A cold shiver ran down my spine when I read that passage. I pictured them sitting there with sneaky hip flasks getting quite squiffy during their conversations with the new brats (it's what I'd do). And that is all I'm going to say about it (there must be something terribly wrong with me today if I'm not running at that red flag).

This chapter "Elizabeth is naughty" exposes Elizabeth to the true brutality that Whyteleaf School authorities (by that I mean the students) are capable of.

Basic plot: Following that not very encouraging meeting with the principals, Elizabeth goes to supper where she is still in food coventry, makes a joke (Enid never did have a very good sense of humour, so I won't try to repeat the joke), then finds out that she has an assigned bed-time.

Elizabeth, predictably, objects to going to bed at 8 p.m.

Irish Nora's response?

"No wonder you're such a cross-patch! my mother says that late hours make children stupid, bad-tempered, and slow."

I rather love that response: it's supremely arrogant (in that Nora has known Elizabeth for less than half a day) and slavishly apes an absentee parent all in one.
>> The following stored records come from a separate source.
1. FeLa2BiO6 (R-3), -0.8% uniaxial strain along [1-100]: DFT (PBEsol) max. atomic spin moment m<sub>s</sub> 3.742 Bohr magnetons, elastic strain energy 0.421 meV/atom, uniaxial stress σ (positive in tension) -1.137 GPa
2. Co<sub>2</sub>PCl (P3m1, #156): DFT (PBEsol) max. atomic spin moment m<sub>s</sub> 1.780 Bohr magnetons
3. HFeO<sub>2</sub> (C2/c, #15): hybrid DFT (HSE06) max. atomic spin moment m<sub>s</sub> 4.164 Bohr magnetons [expt.: HFeO2 (Pnma): ordered moment = 4.45 μB (for Fe, at 15 K, by neutron diffraction, on a powder)]
4. Cr<sub>2</sub>TlKF<sub>6</sub> (Fm-3m, #225), (001) plane strained biaxially by +2%: DFT (LDA) max. atomic spin moment m<sub>s</sub> 3.131 Bohr magnetons
5. Na4RuIrO6 (C2): WC max. atomic spin moment m<sub>s</sub> 1.167 Bohr magnetons
6. AuFe<sub>6</sub>Eu<sub>12</sub> (Im-3, #204): PBE+U max. atomic spin moment m<sub>s</sub> 6.830 Bohr magnetons
7. VAsCl (Amm2, #38), (100) plane strained biaxially by -4.5%: PBE+D3(BJ) (remark: doubtful) max. atomic spin moment m<sub>s</sub> 0.321 Bohr magnetons
8. Al<sub>4</sub>Cu<sub>3</sub>Ti<sub>7</sub> (P4mm, #99), ε<sub>biax</sub> = -3% in the (001) plane, all other strains zero: DFT (PBE) (remark: doubtful) max. atomic spin moment m<sub>s</sub> 0.030 Bohr magnetons, elastic strain energy 23.26 meV/atom
9. Sr2RuFeO6 (P4/mmm), +1.5% uniaxial strain along [110]: HSEsol max. atomic spin moment m<sub>s</sub> 3.969 Bohr magnetons
10. FeNaO<sub>2</sub> (C2/m, #12), ε<sub>biax</sub> = +2% in the (001) plane, all other strains zero: AM05 max. atomic spin moment m<sub>s</sub> 3.650 Bohr magnetons, elastic strain energy 8.159 meV/atom, half-trace of the in-plane stress tensor (compression negative) 5.848 GPa [expt.: unstrained FeNaO2 (β, Pna21): ordered moment = 4.2 μB (for Fe, 290 K)]
11. V<sub>5</sub>BO<sub>9</sub> (Cmc2<sub>1</sub>, #36): DFT (r2SCAN) max. atomic spin moment m<sub>s</sub> 1.940 Bohr magnetons
12. cubic MnRb<sub>2</sub>F<sub>6</sub>, (111) plane strained biaxially by -1.6%: optB88-vdW+U max. atomic spin moment m<sub>s</sub> 2.902 Bohr magnetons
13. VSe (Cmcm): HSEsol max. atomic spin moment m<sub>s</sub> 2.357 Bohr magnetons
14. molysite (FeCl3) (R-3): LDA+U max. atomic spin moment m<sub>s</sub> 4.040 Bohr magnetons [expt.: ordered moment = 4.3 μB (for Fe, 4.2 K, neutron diffraction)]
15. CrNiAg<sub>2</sub>F<sub>7</sub> (Imma, #74): PBE+U max. atomic spin moment m<sub>s</sub> 2.930 Bohr magnetons
16. Gd5AgS8 (I-4): PBE+U max. atomic spin moment m<sub>s</sub> 6.870 Bohr magnetons
17. Nb<sub>2</sub>FeMg<sub>2</sub>O<sub>8</sub> (C2/c, #15): DFT (r2SCAN) max. atomic spin moment m<sub>s</sub> 3.660 Bohr magnetons
18. SnVO<sub>4</sub> (Cmmm, #65): LAK max. atomic spin moment m<sub>s</sub> 1.026 Bohr magnetons
19. Os<sub>2</sub>LiK<sub>2</sub>O<sub>6</sub> (R-3, #148), uniaxial strain ε = -1.6% along [0001]: DFT (PBE) max. atomic spin moment m<sub>s</sub> 0.371 Bohr magnetons, elastic strain energy 1.492 meV/atom, uniaxial stress σ (positive in tension) -1.798 GPa
20. NiHgCl<sub>4</sub>, free-standing 2D crystal: DFT (PBEsol) max. atomic spin moment m<sub>s</sub> 1.423 Bohr magnetons
21. ZrCrO<sub>3</sub> (Pnma, #62): DFT (LDA) (remark: not the ground state) max. atomic spin moment m<sub>s</sub> 2.952 Bohr magnetons
22. MnCr<sub>4</sub>O<sub>10</sub> (C2/m, #12): PBE+U max. atomic spin moment m<sub>s</sub> 3.520 Bohr magnetons
23. VAgCaO<sub>4</sub> (Cmcm, #63): DFT (r2SCAN) max. atomic spin moment m<sub>s</sub> 0.000 Bohr magnetons
24. Cr<sub>2</sub>Ti<sub>4</sub>Li<sub>3</sub>O<sub>13</sub> (C2/m, #12): PBE+U max. atomic spin moment m<sub>s</sub> 2.640 Bohr magnetons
Simulation summary

ThCr2Si2-type BaPd2As2
functional: r²SCAN+rVV10
E_coh: 4.29 eV atom⁻¹

barium aluminum selenide (BaAl4Se7) [Pc], on the r2SCAN+rVV10 structure
functional: CAM-B3LYP
calculated band gap: 6.2 eV

PrB6 [Pm-3m]
functional: revPBE
lattice constant a: 4.167 Å
measured: a = 4.12 Å (D2_1 (CaB6 type))

CdCl2-type cobalt(II) chloride [R-3m]
functional: PET-OMATPES (a learned potential that was trained on r²SCAN), at its own relaxed structure and not DFT's
E_form: -1.0 eV atom⁻¹
measured: formation enthalpy -317.1 kJ/mol (298 K)

Cu2MnAl Heusler alloy
functional: DFT (PBEsol)
E_form: -0.1 eV atom⁻¹

tin thiohypodiphosphate [Pc]
functional: RPBE
remark: it relaxed far from the starting structure
lattice constant a: 6.851 Å
b: 9.094 Å
c: 14.298 Å
∠(a, c): 125.17 °
measured: a = 9.378, b = 7.488, c = 6.513 Å (ferroelectric monoclinic Pn, Pn setting, x-ray diffraction, on the paper's own axes)

beta-silver telluride
functional: DFT (PBE)
lattice constant a: 8.021 Å
b: 4.528 Å
c: 9.142 Å
∠(a, c): 122.03 °
measured: a = 8.162, b = 4.467, c = 8.973 Å (monoclinic beta phase, P21/c setting, on the paper's own axes)

cubic hafnium(IV) nitride [I-43d]
functional: r²SCAN+D4
isotropic shear modulus: 123 GPa
polycrystalline elastic modulus E: 311 GPa
isotropic Poisson ratio ν: 0.267
elastic modulus C11: 416 GPa
elastic modulus C12: 127 GPa
elastic modulus C13: 127 GPa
With DFT (r2SCAN), we obtain for CaMg4Ge3 in P4/mmm a principal component of the electric field gradient at the calcium site of 0.42 ×10²¹ V/m², an asymmetry parameter η of the Ca EFG tensor of 0.00, a Ca quadrupolar coupling constant C_Q (absolute value) of 0.418 MHz, a Ca NQR frequency ν_NQR (highest line) of 0.089 MHz, a principal component of the electric field gradient at the magnesium site of -0.11 ×10²¹ V/m² and an asymmetry parameter η of the Mg EFG tensor of 0.85.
When gallium substituting for cadmium (site 3 of 3) in ordered Cd$_{0.6}$Hg$_{0.4}$Te (R3m) (16.7% Ga substitution) is calculated with PBE, the lattice constant a is 4.729 Å, the lattice constant c is 56.70 Å, the mean distance from the doped site to its 4 nearest neighbours is 2.770 Å and the change in volume per atom is -0.335 %.
We ran PBEsol on tantalum substituting for tungsten in MoSi$_{6}$W$_{2}$ (C222) (1-in-8 replacement) and found that its lattice constant a is 4.599 Å, its lattice constant b is 7.983 Å, its lattice constant c is 6.572 Å, its mean distance from the doped site to its 10 nearest neighbours is 2.632 Å and its change in volume per atom is 0.559 %.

compound; symmetry; theory; result
TiWAl; P63/mmc, #194; PET-MAD-S 1.6 (machine-learned potential); formation energy -0.23 eV/atom
GeMoO4; I41md, #109; TASK; "density of states N(E) averaged over approximately EF ± 0.4 eV 0.150 states/eV per atom; spin polarization near the Fermi level 100 %; largest local spin magnetic moment μ_spin 1.904 Bohr magnetons"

formula & case & functional & remark & C_Q(¹⁷O) [MHz] \\
\hline
a-InGaZnO4 at a low density of 4.75 g/cm³ & O atom (bonded to 2 In and 2 Zn; 2.70 Å from the defect) at an O vacancy holding one H (charge +1; as H on metal; the missing O was bonded to 2 In, 1 Ga and 1 Zn; nearest metals Zn at 2.1 Å, Ga at 2.2 Å, In at 2.6 Å, In at 2.7 Å and Ga at 3.3 Å) & HSE06 on r2SCAN geometries & such values missed their lab check; a learned potential made the glass & -3.30 \\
First-principles data

| crystal | space group | functional | calculated band gap [eV] |
|---|---|---|---|
| Mg₃VS₄ | R3̄m | HSE06 | 2.5 |
| Rb₄NaCuO₃ | C2/m | HSE06 | 2.1 |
At the HSE06 hybrid DFT level, H interstitial near the m-HfO<sub>2</sub>(001)/a-SiO<sub>2</sub> interface (3.2 Å into the amorphous SiO2 from interface 2, bonded to 1 O at charge +1, bonded to 1 Si at charge -1) (remark: one site in one model; a metastable level; its depth differs with its charge; this method missed its lab check) shows a transition level above valence band of monoclinic HfO2 (0/-1) of 3.39 eV, a transition level below conduction band of monoclinic HfO2 (0/-1) of 2.29 eV, a transition level above valence band of amorphous SiO2 (0/-1) of 4.00 eV and a transition level below conduction band of amorphous SiO2 (0/-1) of 3.47 eV.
Calculated properties

As2 O8 Pb1 Ti1 in C2/m was studied in PBEsol, where its V/N equals 14 Å³/atom.
Within r2SCAN, Pt3 Ta1 in Pm$\bar{3}$m (-2% isotropic strain within the (110) plane) is found to have a V/N of 16 Å³/atom. Measurements on unstrained Pt3 Ta1 (Pmmn) find a volume of 15.39 Å³/atom (diffraction).
Nb1 Ru1 Si1 in Pnma was studied in r2SCAN, where its V/N equals 15 Å³/atom.
As4 Cd1 Ga4 Se1 in R3m (+2% [11$\bar{2}$0] uniaxial strain) was studied in CHGNet 0.3.0+D3(BJ) (machine-learned potential), where its V/N equals 24 Å³/atom.
Ba2BiTaO6 in C2/m was studied in HSE06, where its V/N equals 16 Å³/atom.
Cd1 Cl6 Sn1 in P312 was studied in PBEsol+D3, where its V/N equals 23 Å³/atom.
Within PBEsol, Mo2 Si1 in P$\bar{3}$1m is found to have a V/N of 17 Å³/atom.
Within rev-vdW-DF2, Mo3 S4 Se2 in Cm (pressure: 2 GPa) is found to have a V/N of 18 Å³/atom.
Within r²SCAN+D3(BJ)-ATM, Ba1 Pt4 Sr3 Te4 in C2/m (+0.5% [010] uniaxial strain) is found to have a V/N of 27 Å³/atom.
Within PET-MAD-S 1.6 (machine-learned potential), Ca1 Cu4 Sb2 in P4$_2$/mnm is found to have a V/N of 18 Å³/atom.
C4H20B4Cl2N2O6 in P-1 was studied in r²SCAN+rVV10, where its V/N equals 9 Å³/atom.
Within BEEF-vdW, HfTa2VC3 in R3m (+1% biaxial strain in the (0001) plane) is found to have a V/N of 12 Å³/atom.
α-Ti in P6$_3$/mmc was studied in PBEsol, where its V/N equals 17 Å³/atom. Experimentally, it has a volume of 17.66 Å³/atom (diffraction).
Within r2SCAN, Ga5 N4 P1 in I$\bar{4}$m2 is found to have a V/N of 13 Å³/atom.
Ba1 P1 Ru2 Si1 in I4mm was studied in CHGNet 0.3.0 (machine-learned potential), where its V/N equals 21 Å³/atom.
Within MS0, Hg2 Pb1 S3 in P3m1 is found to have a V/N of 29 Å³/atom.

Nora, however, is a true daughter of Enid: she doesn't stop her parent aping there. No, she takes it to its logical conclusion and decides become an absentee supervisor herself, expecting Elizabeth to do as she's told while she buggers off back to the playroom.

In a massive piece of perversity, Elizabeth doesn't go to bed (gasp). She instead goes to play on the swings (honestly, playroom, swings? If you're going to be naughty, steal some cigarettes and go sit behind the bike shed!). Honestly, this girl is made to be a rebel. I mean, we all know the dangerous effects of swing sets, don't we? It's a slippery slope to slides (I tried not to make the pun, really I did), then merry-go-rounds before she's a full-on jungle gym junkie. Tsk tsk ...

Fortunately for Irish Nora, back-up is at hand to save Elizabeth from this slippery slope. A boy comes along and orders her to go to bed or he'll dob her in to the other kids (fittingly, we're not told which boy - and neither is she - what she doesn't know, she can't dob. Gotta love corrupt government).

"Pooh!" said Elizabeth, and she swung herself very had indeed, put out her foot and kicked the boy so vigorously that he fell right over. Elizabeth squealed with laughter - but not for long! The boy jumped up, ran to the swing and shook Elizabeth off. He caught hold of her dark curls and pulled them so hard that the little girl yelled with pain.
The boy grinned at her and said "serve you right!"

That fight scene started so promisingly. Finally, I thought, Elizabeth is going to actually do something worth her title. Then it was matched and bettered by the other kid and my hopes were dashed.

It would have been so much better if he had hit his head or done some actual injury that would REALLY get Elizabeth in to trouble. All that happened was that Elizabeth came out second best in a fight, and we got a glimpse of the iron fist inside the velvet glove. How is Elizabeth supposed to be naughty when the corrupt system in which she is operating allows right-minded individuals to commit violence with impunity while punishing the minority for the same infractions? This is so unfair to we readers ...

Because of course Elizabeth is going to be dobbed in to the authorites by this unknown boy. And did I mention that he's a monitor?

Here ends Elizabeth's first day in Blytonia. The score? Elizaeth 0, Blytonia 4 (perhaps 5). We'll see how day 2 goes next time.


  1. The scene with the would-be fight could be quite creepy in the right hands. Or wrong hands, depending on your point of view.

  2. Especially if I got round to fixing up all my typos (why do I keep writing these posts at midnight?)

    I found the principals creepier, really. They were just ... wrong ... I could totally do something with the principals.

  3. Seriously orwellian. Don't make the children angry (you won't like me when I'm angry!). A monitor- a mature and sensible student-pulls E's hair so hard she cries out and grins, telling her it's her fault. Don't even wait for the wedding, call the domestic violence now and tell them to watch out for this kid.
    The school meetings make Mr think of that Margaret Atwood book where the women literally tear the sinner apart with thru bare hands.